What you should do =
Please answer these from the blog post on teaching persuasive writing, marking each answer with its letter.
(a) Which grade does Jennifer teach?
(b) For which blog is she a guest blogger?
(c) What does the post call the key to taking students from start to finish?

Provided text =
Green, Yellow, Red: The Keys to the Perfect Persuasive Essay

Hi! I’m Jennifer from Pages Of Grace, and I am thrilled to be a guest blogger for Minds in Bloom! One of my favorite things about teaching 5th grade is persuasive writing!  I think we can all agree that 5th graders have opinions…strong opinions  The great thing about persuasive writing is that the children get to voice their opinions. However, rather than just telling someone what they think, they learn how to organize their thoughts and give reasonable examples to support their opinions.

For many people, teaching writing in the upper elementary grades can be a daunting task. I have talked with teachers who dread writing and just try to “get through it.” While writing is definitely a more abstract and sometimes difficult skill to learn, it doesn’t have to be a scary and unenjoyable experience. Quite the opposite! It can be one the most enjoyable and thought provoking subjects for both teachers and students.  The key is to have a good plan of action to take students from start to finish.

Recorded information =
Output of a DFT surrogate for real and hypothetical materials (not first-principles results):

We ran ML-r2SCAN+rVV10 with HSE06 band edges on the NiTe2(0001) (P-3m1)/MgO2H2(0001) (P-3m1) interface, lattice match 2 (remark: this method failed a lab check) and found that its electron injection barrier is 5.2 eV.
When the SiTe2(0001) (P-3m1)/K2S3(010) (Cmc21) interface is calculated with ML-r2SCAN+rVV10 with HSE06 band edges (remark: this method failed a lab check), the electron injection barrier is 1.7 eV.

Task solution =
(a) 5th grade
(b) Minds in Bloom
(c) A good plan of action